Harper finished the season with 160 tackles, which at the time sat fourth best; he now sits fifth. That season did help him set another school record, finishing his career a year later with 423. He now sits second, having been passed by Willie Taylor's 433 from 1995-98.
 
The 1982 season was the first for head coach Leon Fuller, who was familiar with the Wyoming staff and the wishbone they ran. His defensive hires were in tune with the offense, having faced it in their days in the old Southwest Conference.
 
Harper knew they had a good plan in place. As the middle linebacker, he was going to be keyed in on stopping the fullback, the first rule taught stopping the wishbone or any option attack. He figured he'd be busy. He just didn't have a clue it would be a record-setting day.
 
What helped, he admitted, was the field. As soggy as it was, the attack pretty much stayed between the tackles in a low-scoring affair.
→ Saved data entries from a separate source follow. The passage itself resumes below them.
Bi2La2PSc2 [I4/mmm] | PBEsol | average volume per atom 27.8 Å³ per atom
Ca5Ga2Al [Fmmm], In substituting for Ga, 1 in 8 | LDA | D(E) averaged from about 0.4 eV below to about 0.4 eV above EF 0.874 states/eV per atom
NiRhSb2Ti2 [R3m], neutral v_Ti (10-fold site), 24-atom supercell, elemental reference states | SevenNet-0 (machine-learned potential) | defect formation enthalpy ΔHf 1.21 eV
Ruddlesden–Popper Ba3O7Sn2, vanadium dopant on a Sn site, 1 of 4 replaced | r2SCAN+rVV10 | total magnetization of the cell 1 Bohr magnetons | maximum site-projected spin moment 0.832 Bohr magnetons
TiAl3-type Pt3V (100), d_slab = 5.8 Å | MEAM (force field) | surface energy 2.59 J/m2
Cu4Si2Y3 [C2/m] | r²SCAN | D(E) averaged from about 0.2 eV below to about 0.2 eV above EF 0.382 states/eV per atom
Ca3MnN3 [Cmcm], neutral v_N (6-fold site), 56 atoms per supercell | r2SCAN-L (remark: doubtful) | total magnetization of the cell 1 Bohr magnetons
Sb2SeTe2 [P21/m], sheet, 1 layer | HSE06+D3 | ionization potential 5.43 eV
AuP4Sn5 (110) [I4/mmm], d_slab = 11.1 Å | r²SCAN | vacuum work function 4.52 eV
InNScY2 [P4/mmm] | HSEsol | D(E) averaged from about 0.4 eV below to about 0.4 eV above EF 0.412 states/eV per atom
CoHfNiZr (110) [Amm2], d_slab = 7.6 Å | mBEEF | vacuum work function 4.02 eV
Ir (iridium) | LDA | D(E) averaged from about 0.4 eV below to about 0.4 eV above EF 0.951 states/eV per atom
C4HfNbTi2 (010) [Cm], d_slab = 7.8 Å | PBEsol | D(E) averaged from about 0.2 eV below to about 0.2 eV above EF 0.324 states/eV per atom
O3RuTi (100) [P21/m], d_slab = 10.4 Å | r²SCAN | electron affinity (EA) 5.43 eV
BeTe2Zn (010) [Cm], d_slab = 6.2 Å | PBEsol | calculated direct band gap 1.523 eV
Li2O [Fm-3m], Be substituting for Li, 1 in 32 | HSE06 (remark: doubtful) | substitution energy E_sub 3.12 eV
N8Nb3Ta4Zr [P3m1], C_N (site 7 of 8), 4.17% C doping | r²SCAN | D(E) averaged from about 0.4 eV below to about 0.4 eV above EF 0.260 states/eV per atom
ClO3PbV [Pnma], neutral Va_O (2-fold site), 48-atom supercell, elemental reference states | PBEsol | defect formation enthalpy ΔHf 2.88 eV
AlCuMg2 [P4mm] | MACE-MPA-0 (machine-learned potential) | lowest zone-center optical phonon frequency (negative if imaginary) 118.8 1/cm
NiPdPt2Zr4 [Pm] | LAK (remark: doubtful: it includes the strain energy of another functional's geometry) | energy of mixing ΔE_mix (reference states: Zr2PtPd and Zr2PtNi, both in space group Pmn21) 0.702 meV/atom
N4Nb2TaTi [P4mm] | r2SCAN+SOC | D(E) averaged from about 0.4 eV below to about 0.4 eV above EF 0.422 states/eV per atom
Al4CO4 (aluminium tetraoxycarbide) [Cmc21], (110) facet, d_slab = 9.6 Å | optB88-vdW (remark: doubtful: it includes the strain energy of another functional's geometry) | surface energy 2.74 J/m2
BPd6SiSr2 [C2/m], neutral O_i, 30-atom supercell, elemental reference states | HSE06 (remark: doubtful: it includes the strain energy of another functional's geometry) | defect formation enthalpy ΔHf -1.94 eV
Li5NBr2 [Immm], (010) surface, 14.9 Å film | r²SCAN | electron affinity (EA) 1.53 eV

Calculated properties

Q: What does DFT (LDA) give for tetragonal CdSiP<sub>2</sub> (cadmium silicon diphosphide) in I-42d, #122 (uniaxial strain ∥ [110]: +1.2%)?
A: The mean atomic volume is 20.7 Å^3/atom.

Task: estimate the DFT-HSE06 result for T′-PdLa<sub>2</sub>O<sub>4</sub> (remark: doubtful).
Answer: theoretical lowest direct band-gap energy E<sub>dir</sub> 1.450 eV

Q: What does PBEsol on HSE06 bands+SOC give for ZnWN2 in P63/mmc?
A: The in-plane (ab) hole mobility at room temperature is 77.32 cm2/V·s, the c-axis hole mobility at room temperature is 76.17 cm2/V·s, the average hole drift mobility in the plane of strain at room temperature is 76.74 cm2/V·s and the hole mobility μ<sub>⊥</sub> at room temperature (perpendicular to the strain plane) is 77.32 cm2/V·s.

Q: What does DD-RSH-CAM give for orthorhombic ZnMg<sub>2</sub>STe<sub>2</sub> in Imm2, #44?
A: The theoretical lowest direct band-gap energy E<sub>dir</sub> is 3.021 eV.

Q: What does DFT (LDA) give for cubic Mg<sub>3</sub>BeS<sub>4</sub> in P-43m, #215?
A: The largest normal-mode wavenumber at the simulation cell's Brillouin-zone center is 490.9 cm^-1, the Poisson's ratio (Hill) is 0.338, the isotropic aggregate V<sub>P</sub> is 6.822 km/s, the polycrystalline transverse sound velocity is 3.373 km/s and the θ<sub>D</sub> from the mean sound velocity is 418.0 K.

Q: What does DFT-r2SCAN give for tetragonal InLa<sub>3</sub>Mg<sub>2</sub> in P4/mmm, #123?
A: The mean atomic volume is 31.5 Å^3/atom.

Q: What does DFT-r2SCAN give for Heusler GaFe<sub>2</sub>Mn (remark: not the ground state)?
A: The lowest optical-branch frequency at the BZ center (negative for an imaginary mode) is 175.6 cm^-1.

Task: estimate the rSCAN result for rhombohedral TlK<sub>2</sub>AsCl<sub>6</sub> in R3, #146 (under biaxial strain of +1.6% in the (11-20) plane) (remark: doubtful: the cells may differ in a second way, such as a distortion that only some of them made, so their differences needn't come from the stated change).
Answer: theoretical E<sub>gap</sub> 2.74 eV

Task: estimate the r2SCAN+SOC result for tetragonal Au<sub>2</sub>Mo<sub>3</sub> in I4/mmm, #139 (lattice fixed to that of Ta<sub>3</sub>Au<sub>2</sub>).
Answer: density of states within about 0.2 eV of the Fermi energy 0.669 states/eV per atom

Task: estimate the HSE06+D3(BJ) result for monoclinic AgBrCl in P2<sub>1</sub>/m, #11 (uniaxial strain ∥ [010]: +1%).
Answer: mean atomic volume 25.0 Å^3/atom

Q: What does MS2 give for cubic Ag<sub>3</sub>AsSe<sub>4</sub> in P-43m, #215?
A: The enthalpy of formation is 0.04 eV atom⁻¹.

Q: What does DFT-r2SCAN give for TiMoRu2 in Cmcm?
A: The theoretical E<sub>gap</sub> is 0.00 eV.

Q: What does r2SCAN+D3(BJ)-ATM give for monoclinic Ga<sub>2</sub>ZnS<sub>2</sub>Te<sub>2</sub> in C2, #5?
A: The electron band mass is 0.25 mₑ.

Q: What does DFT-PBEsol give for monoclinic Zn<sub>3</sub>AgKO<sub>4</sub> in Cm, #8 (under biaxial strain of +2.4% in the (010) plane, other dimensions fixed) (remark: without LO-TO splitting)?
A: The highest optical phonon frequency at Γ is 546 cm^-1.

Q: What does PET-OMAD-S (machine-learned potential) give for monoclinic AuAgSr<sub>2</sub>PSb in Cm, #8?
A: The mean atomic volume is 25.1 Å^3/atom.

Task: estimate the MS-PBEl result for tetragonal GaNi<sub>2</sub>Pd in P4/mmm, #123 (under biaxial strain of +0.8% in the (110) plane).
Answer: density of states within about 0.2 eV of the Fermi energy 0.516 states/eV per atom, mean Fermi velocity ⟨v<sub>F</sub>⟩ 3.246 10⁵ m/s, spin polarization near E<sub>F</sub> -59.82 %, largest local spin magnetic moment μ<sub>spin</sub> 0.505 μB, energy difference ΔE with respect to the unstrained lattice 1.421 meV/atom and mean biaxial stress (tension positive) 2.565 GPa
First-principles data

crystal & space group & case & method & remark & result \\
\hline
Pd6AuCu2Sn3 & Pmmm & -1.5% biaxial strain in the (010) plane & BEEF-vdW & - & calculated electronic band gap 0.0 eV \\
BiIn₂Cu₃ & Amm2, No. 38 & P = 10 GPa & LAK & - & electronic DOS in a window of about ±0.2 eV centered on the Fermi energy 0.302 states/eV per atom \\
NiCo₃ & R3̄m, No. 166 & - & PBEsol & - & formation energy from the elements 0.0 eV atom⁻¹ \\
PtCo3Si8 & Cmmm & - & GFN1-xTB (tight binding) & - & atomic volume 15 Å³ per atom \\
AuTi₄AsN₂ & P6̄m2, No. 187 & - & PBEsol & - & formation energy from the elements -1.3 eV atom⁻¹ \\
In3GaAs3P & P4/mmm & +1.2% biaxial strain in the (001) plane & r²SCAN & - & atomic volume 22 Å³ per atom \\
Nb₂Se₃ & P2₁/m, No. 11 & +4.5% [001]/[010] shear strain & LAK & - & electronic DOS in a window of about ±0.2 eV centered on the Fermi energy 0.431 states/eV per atom \\
CuCo & P3̄m1, No. 164 & - & PET-OMat-S (machine-learned potential) & without LO-TO splitting & maximum zone-center phonon frequency (no LO-TO splitting) 263 cm⁻¹ \\
Mn2FeCoC4 & I-4 & -2.4% uniaxial strain along [001] & HSE06 & doubtful & E_strained − E_unstrained 1.937 meV/atom; uniaxial tensile stress (negative in compression) -2.546 GPa \\
fcc elemental rhodium & - & +2% isotropic strain within the (110) plane & AM05 & - & electronic DOS in a window of about ±0.2 eV centered on the Fermi energy 1.358 states/eV per atom; ⟨vF⟩ 5.878 10⁵ m/s; E_strained − E_unstrained 19.72 meV/atom; mean biaxial stress (tension positive) 11.63 GPa \\
BeNaAs & P6₃/mmc, No. 194 & +1% isotropic strain within the (101̄0) plane & r²SCAN & - & E_strained − E_unstrained 1.315 meV/atom; mean biaxial stress (tension positive) 1.107 GPa \\
LiRuO3 & R-3c & - & r²SCAN & - & atomic volume 10 Å³ per atom \\
Lu₂MgB₆ & P6₃/mmc, No. 194 & - & r2SCAN+SOC & - & electronic DOS in a window of about ±0.4 eV centered on the Fermi energy 0.242 states/eV per atom \\
V2CrSi6 & C222 & +3% biaxial strain in the (100) plane & r²SCAN & doubtful & E_strained − E_unstrained 31.14 meV/atom \\
RaPdCl6 & R-3m & - & r2SCAN+rVV10 & - & atomic volume 26 Å³ per atom \\
NiCoCaSiGe & P4mm, No. 99 & - & r²SCAN & - & electronic DOS in a window of about ±0.4 eV centered on the Fermi energy 0.545 states/eV per atom \\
Simulation summary

## Sr2HfSnO6 in No. 123, under an applied pressure of 4 GPa
HSE06@PBE results
theoretical smallest direct gap: 5.138 eV

## Zr3Si3N8 in No. 44, keeping the Ge3Si3N8 lattice
DFT (PBE) results
mean nearest-neighbour (NN) spacing: 1.797 Å
d_avg (Zr site to first-shell neighbours): 2.029 Å

## bismuth monophosphide in No. 187
MACE-MPA-0 (machine-learned potential) results
cell volume per atom: 25.2 Å3/atom

## GeSSe, two-dimensional (2D) nanosheet
r2SCAN meta-GGA results
remark: doubtful
ionization potential: 6.34 eV

## AlCNi3 in No. 221, under biaxial strain of -2.25% in the (001) plane
DFT (PBEsol) results
theoretical bandgap energy: 0.00 eV

## Ge3Si7 in No. 8, +2.4% axial strain along [100] at fixed cross-section
PET-OMAD-S (machine-learned potential) results
energy relative to the unstrained structure: 5.550 meV per atom
applied uniaxial stress (σ > 0 for tension): 3.503 GPa

## InGa2AlO6 in No. 146, R3-ordered, unlike-pair fraction 100%
DFT (PBE) results
remark: doubtful: it includes the strain energy of another functional's geometry
energy relative to the R3 ordering with 54% unlike pairs: 6.412 meV per atom

## Cd2SeTe in R3m, on the lattice of Hg2SeTe
Stillinger-Weber (force field) results
remark: without LO-TO splitting
ω_max(Γ): 241 cm⁻¹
| compound | symmetry | method | bulk modulus B [GPa] |
|---|---|---|---|
| orthorhombic InAlPAs | P222_1 | PET-OMAD-S (machine-learned potential) | 66 |
| LiMgPdSn-type TiFeCoAl | - | r²SCAN | 207 |
| tetragonal BaAu2In2 | I4/mmm | HSE12s | 54 |
| Y2HfZrN2O4 | C2 | PBEsol | 178 |
| tetragonal K2SeCl4 | I4/mmm | PBEsol | 13 |
| Nb3Mo3RuCu | Pmm2 | PET-OMat-S (machine-learned potential) | 204 |
| monoclinic MgRuO4 | P2/c | MACE-MPA-0 (machine-learned potential) | 114 |
| monoclinic CdHgZnSe3 | Cm | PBEsol | 54 |
| tetragonal NiPdIn4 | P4/mmm | PBEsol | 93 |
| Rb2AgF5 | P4/mmm | SevenNet-l3i5 (machine-learned potential) | 17 |
| MgSn2Se2Te | P3m1 | PET-OMAD-S (machine-learned potential) | 49 |
| monoclinic Hg2C2P3N | P2_1 | rVV10 | 16 |
| tetragonal Nb3W2V | P4/mmm | SevenNet-0 (machine-learned potential) | 226 |
| orthorhombic CsMgAuSe2 | Cmme | PET-OMat-S (machine-learned potential) | 17 |
| Ca2PtGaN | P4/mmm | PBEsol | 76 |
| triclinic Mg4Zn4Se3S5 | P1 | HSE06 | 62 |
Calculated properties

Q: What does GGA-PBEsol give for LaAuCuGa2 (P4/nmm)?
A: The ΔEf is -0.6 eV/atom.

Q: What does RPA@PBEsol give for CsCl-type MnRh (remark: doubtful: it includes the strain energy of another functional's geometry)?
A: The ΔEf is -0.3 eV/atom.

Task: estimate the SevenNet-l3i5 (machine-learned potential) result for Rh4Co2Al3Pt3 (Cmmm) ((2+2) SL).
Answer: ΔEf -0.5 eV/atom

Q: What does HSE06 hybrid DFT give for Ni6MnBi (R-3m) ((2+2) SL)?
A: The magnetic moment per atom is 1.0 μ_B/atom.

Q: What does WC give for AgHgAlGaO4 (P-6m2) ((2+2) SL) (remark: doubtful: it includes the strain energy of another functional's geometry)?
A: The ΔEf is -1.7 eV/atom.

Q: What does r2SCAN meta-GGA give for TaNbFe (Fmmm)?
A: The ΔEf is 0.1 eV/atom.

Q: What does HSE06 hybrid DFT give for KZrO3 (C2/m)?
A: The calculated bandgap is 4.9 eV.

Q: What does r2SCAN meta-GGA give for Y4GePTe2 (Cmmm)?
A: The mean atomic volume is 27 A^3/atom.

Task: estimate the GGA-PBEsol result for L12 Ni3Sn (Pm-3m).
Answer: density of states within about 0.4 eV of the Fermi energy 0.849 states/eV per atom

Task: estimate the PET-OMat-S (machine-learned potential) result for NbW3 (Immm).
Answer: compression modulus 263 GPa

Q: What does HSE06 hybrid DFT give for PdAg4 (Immm) (remark: doubtful: it includes the strain energy of another functional's geometry)?
A: The ΔEf is -0.1 eV/atom.

Q: What does HSE06+D3 give for Al2SeSBr2 (Pm)?
A: The median energy of optical transitions is 8.469 eV.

Computed values

According to DFT-HSE06, intermetallic Zr2AgAl (space group P4/mmm) (+1.5% strain applied along the [110] axis) has a calculated electronic band gap of 0.0 eV.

With the big guys up front keeping him free of blocker, Harper roamed the turf at will.
 
"We had a really nasty snowstorm the day before the game, so the field was kind of muddy and wet; it wasn't real good ground fitting," Harper said. "I had two or three studs playing the defensive tackles in front of me – Stan Hornung, Andy Poremba and a young Terry Unrein – so we had a really good game plan. We had a great game plan, and we had those defensive tackles lined up in three technique and they were kind of taking everything. I basically became a free hitter at that point.
 
"Their game plan was to hand off the fullback quite bit, and my job was to smack him every time he touched the ball."
 
What made it all the better was it was Wyoming. Back then, there was no Colorado rivalry. The Buffaloes would appear on the schedule in 1983, marking an end of a 25-year passage in time between the two Front Range schools playing.
 
Those emotions only built through his career, as past players came back to talk of the glories of victories. The stories only became better over time. And they never leave you.
 
Not even when the playing days end Harper started a gardening business down in Arizona.
 
"That was the best part of it," Harper said. "From the day we showed up on campus, it was ingrained into us from Sark Arslanian that Wyoming was the game. All I heard was stories about the great coin toss when both teams got into a brawl, and Sark pulled the team in one time on the student section and they ran down to the stadium through the student section. That's all we ever heard and what we talked about. That was the game.
 
"To this day, I still have a hatred for Wyoming. I had a retail nursery garden center, and quite a few Wyoming people would winter down in Scottsdale, Ariz. Tom Ehlers would send me a stack full of CSU stickers, and whenever I'd walk into the parking lot, whether I was carrying a bag of mulch or manure for a customer or a plant, I'd scan the parking lot and whenever I would see a Wyoming license plate, I'd go and put a CSU sticker on every one of them. That's a true story."
 
Having spent an entire afternoon sticking it to Cowboys, the old habit was hard to break.